The developer signed a memorandum pledging that half of the 363 apartments in the 32-story building would be affordable, but its revised plans stretch the definition of “affordable.” According to documents obtained by Norman Oder of City Limits’ Brooklyn bureau, 17 of the 35 below-market two-bedroom apartments would rent for more than $2,700 a month. Only nine would be reserved for households making less than $36,000 for a family of three; those would rent for $835.
In the original agreement, half the affordable apartments were supposed to be family-size, with two or three bedrooms. But when Forest City Ratner released the revised plans in November 2011, the overwhelming majority of the below-market units were studios or one-bedrooms, and none had three bedrooms. As public subsidies are awarded per unit, this makes it more profitable for developers to build smaller apartments.
The developer also skewed the planned income mix higher in order to make up for a funding gap, Oder reported. In New York, “affordability” is based on percentages of the metropolitan “area median income” (AMI). As this includes several affluent suburban counties, it’s $83,000 a year for a family of four, substantially more than the median for city households.
Originally, Forest City promised that 40 percent of the development’s total of 2,250 affordable units would be for low-income people, who make 30-50 percent of AMI, 40 percent moderate-income (60-100 percent of AMI), and 20 percent middle-income (100-140 percent of AMI).

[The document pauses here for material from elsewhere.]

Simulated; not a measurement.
{"material": "amorphous Zn₄₉Mg₂₆Al₁₈Ga₇ oxide", "nominal_atomic_percent": {"Al": 8.47, "Ga": 3.29, "Mg": 12.24, "O": 52.94, "Zn": 23.06}, "how_its_cells_were_made": "The learned potential PET-MAD-S 1.6 cooled 6 melts of about 101 atoms (starting temperature 3000 to 3400 K) at 67 to 210 K/ps, with its pressure corrected to DFT's, to 45% of their starting temperature, and then to 300 K in a few ps. VASP, in r²SCAN+rVV10 without spin, then relaxed each glass's atoms and volume at 0 K. Springs kept the hot anions from pairing. So fast a quench leaves more disorder than a real glass has, and the composition may really crystallise or unmix.", "cell": "Number 6 of 6. One cell's values scatter about the glass's.", "atoms_in_the_cell": {"Al": 9, "Ga": 3, "Mg": 12, "O": 53, "Zn": 23}, "structure": {"method": "A learned potential's quench, last relaxed in r²SCAN+rVV10 by our DFT code.", "cubic_cell_side_angstrom": 10.576, "positions_angstrom": {"Al": [[9.4, 4.81, 4.16], [0.73, 5.58, 6.56], [5.86, 0.37, 8.69], [3.04, 1.14, 8.26], [5.34, 7.79, 3.77], [7.24, 9.93, 2.11], [4.46, 10.49, 3.68], [4.43, 9.36, 6.62], [2.92, 5.81, 3.04]], "Ga": [[4.03, 9.27, 10.05], [6.6, 3.97, 1.23], [4.9, 6.68, 0.89]], "Mg": [[9.38, 2.12, 1.75], [6.4, 4.56, 4.72], [4.87, 2.16, 6.13], [3.44, 3.62, 0.09], [8.81, 7.73, 1.9], [5.56, 3.7, 8.48], [8.22, 2.46, 9.48], [6.82, 1.68, 3.59], [1.81, 6.15, 0.52], [2.51, 7.73, 5.72], [2.05, 1.12, 2.32], [8.2, 5.19, 7.3]], "O": [[0.36, 4.92, 4.96], [2.53, 2.21, 9.59], [4.19, 1.48, 4.42], [2.74, 4.23, 3.73], [2.4, 9.5, 0.28], [3.57, 5.44, 1.34], [0.6, 7.45, 5.7], [8.09, 8.51, 6.14], [9.87, 6.15, 7.53], [9.25, 0.99, 6.28], [5.4, 10.44, 10.36], [6.52, 5.82, 0.98], [8.28, 3.39, 0.68], [8.22, 4.37, 5.4], [6.16, 3.5, 3.01], [4.51, 7.6, 6.97], [2.86, 2.0, 6.71], [1.39, 0.21, 8.41], [5.54, 3.12, 0.02], [3.88, 10.07, 8.33], [10.09, 2.03, 9.35], [3.66, 6.86, 4.26], [0.99, 1.42, 4.04], [9.06, 6.36, 3.43], [9.31, 6.46, 0.38], [5.76, 0.34, 2.49], [9.83, 3.68, 2.88], [7.57, 0.69, 9.03], [7.94, 9.1, 0.72], [0.96, 4.46, 0.3], [2.5, 5.94, 6.72], [6.19, 6.48, 4.66], [2.89, 10.13, 3.05], [7.07, 6.4, 8.33], [4.55, 7.52, 9.88], [10.06, 8.87, 2.92], [9.9, 8.77, 8.78], [6.71, 1.56, 5.5], [4.98, 1.79, 8.12], [3.44, 2.26, 1.61], [0.85, 4.0, 7.43], [7.54, 3.54, 8.05], [6.08, 9.83, 7.28], [1.66, 7.13, 9.41], [7.04, 8.46, 3.08], [3.84, 4.64, 8.9], [0.35, 1.0, 1.43], [5.09, 9.27, 4.79], [2.8, 9.63, 5.99], [4.58, 7.98, 2.13], [1.61, 6.87, 2.39], [8.31, 0.74, 2.69], [5.15, 4.13, 6.2]], "Zn": [[8.11, 2.56, 6.44], [2.55, 8.6, 2.03], [7.93, 7.51, 4.54], [10.41, 1.02, 7.68], [0.26, 7.41, 3.82], [1.04, 1.06, 10.26], [4.41, 5.88, 5.9], [8.56, 9.8, 9.67], [2.8, 3.88, 7.38], [3.43, 6.52, 8.49], [10.25, 0.1, 3.24], [1.3, 9.04, 9.21], [9.82, 8.14, 6.9], [7.64, 10.46, 6.16], [4.13, 3.04, 3.23], [9.81, 4.71, 1.14], [6.54, 7.87, 7.31], [2.23, 0.73, 5.32], [7.58, 6.52, 10.09], [0.75, 3.55, 9.23], [4.95, 1.37, 0.85], [10.28, 6.8, 9.3], [1.07, 3.32, 4.13]]}}, "density": {"method": "The volume that VASP's r²SCAN+rVV10 gave after the learned potential's quench.", "known_error": "It was 4% from the measured density (root mean square) in 45 oxide glasses and dense films.", "g_per_cm3": 4.34}, "thermal_conductivity": {"method": "Calculated by the harmonic theory of Allen and Feldman, in r²SCAN+rVV10 without spin, by our plane-wave PAW DFT code. That relaxed the cell's atoms again at its volume, to 0.003 eV/Å, and found its force constants by perturbation theory, at 500 eV and Γ. They were interpolated to 4×4×4 wavevectors, with the long-ranged forces of the Born charges. A mode's diffusivity sums its couplings to the others by the heat flux, and we gave that sum's delta function a Gaussian's standard deviation of 1.2 meV, which is four spacings of the lower half of the modes. The modes have Bose–Einstein statistics, and the structure is frozen at every temperature. Anharmonicity, the long free paths of sound waves, any electrons' heat and a film's interfaces are left out.", "known_error": "It usually reads low, and it failed its check on films. For about 55 bulk oxide glasses at room temperature, it gave a median 0.8 of the measured value, and 0.65 to 1.1 for eight in ten. About a quarter of those were measured as diffusivities, which we multiplied by our own heat capacities. For 19 oxide and nitride films the median was 0.8 too, but that range was 0.5 to 1.6, and it predicted the changes between one laboratory's films no better than assuming none. In–Zn and In–Ga–Zn oxides read 0.45 to 0.75, and no oxide of Hf or Zr could be checked. Other temperatures are nearly unchecked, and the cold values can be much lower still, as Si₃N₄'s was at 100 K.", "at_300_k_w_per_m_k": 0.881, "along_x_y_and_z_at_300_k_w_per_m_k": [0.854, 0.951, 0.837], "by_temperature_w_per_m_k": {"100 K": 0.447, "150 K": 0.618, "200 K": 0.738, "250 K": 0.822, "300 K": 0.881, "400 K": 0.953, "500 K": 0.993, "600 K": 1.02}}, "dielectric_response": {"method": "Perturbation theory in r²SCAN+rVV10 by our DFT code, on a shifted 2×2×2 mesh, with the ions' part from the harmonic modes at Γ. One soft mode can dominate that part in a cell.", "known_error": "These weren't themselves checked against measurements. In 356 oxide cells both constants were a median 2% above those of a method in VASP, whose static constant erred by about 25% against measured oxides. That one was 1.6 to 1.8 times too high for five of nine films with much La or Zr, and only 0.4 to 0.6 of the four highest measured constants, those of Nb₂O₅, SrTa₂O₆, LaLuO₃ and a bismuth borate.", "electronic_dielectric_constant": 3.44, "static_dielectric_constant": 10.8, "mean_born_charges_e": {"Al": 2.71, "Ga": 2.68, "Mg": 1.98, "O": -1.93, "Zn": 2.0}}, "notes_on_the_results": {"remarks": ["1 of the 6 melts showed Bragg peaks at first, and ended amorphous only when cooled again, faster."]}, "run_times": ["r²SCAN+rVV10 relaxation, perturbation theory with a field and Allen–Feldman sums in our DFT code (100 atoms): 558 s on 16 vCPUs (AMD EPYC)."]}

Yet it decided to build more apartments for the highest level that could be considered “middle-income”: 140-160 percent of AMI, or between $104,580 and $119,520 for a family of three. With rents pegged at 30 percent of income, this means a two-bedroom apartment would cost about $2,740.
The New York City Housing Development Corporation, which generally prefers that developments it subsidizes be close to half family-sized units, agreed to a deal in which less than 20 percent were. In a statement obtained by Oder, HDC said that the recession had made it harder for Forest City Ratner to finance the project, and the preference for larger apartments was “a target that we seek to achieve, and is not meant to be interpreted as a non-negotiable rule or regulation.”
City Councilmember Letitia James, who represents the surrounding neighborhood and had pushed for more large apartments, told Oder that the changed income mix was an “appeal to higher-end individuals as opposed to residents who need it most.”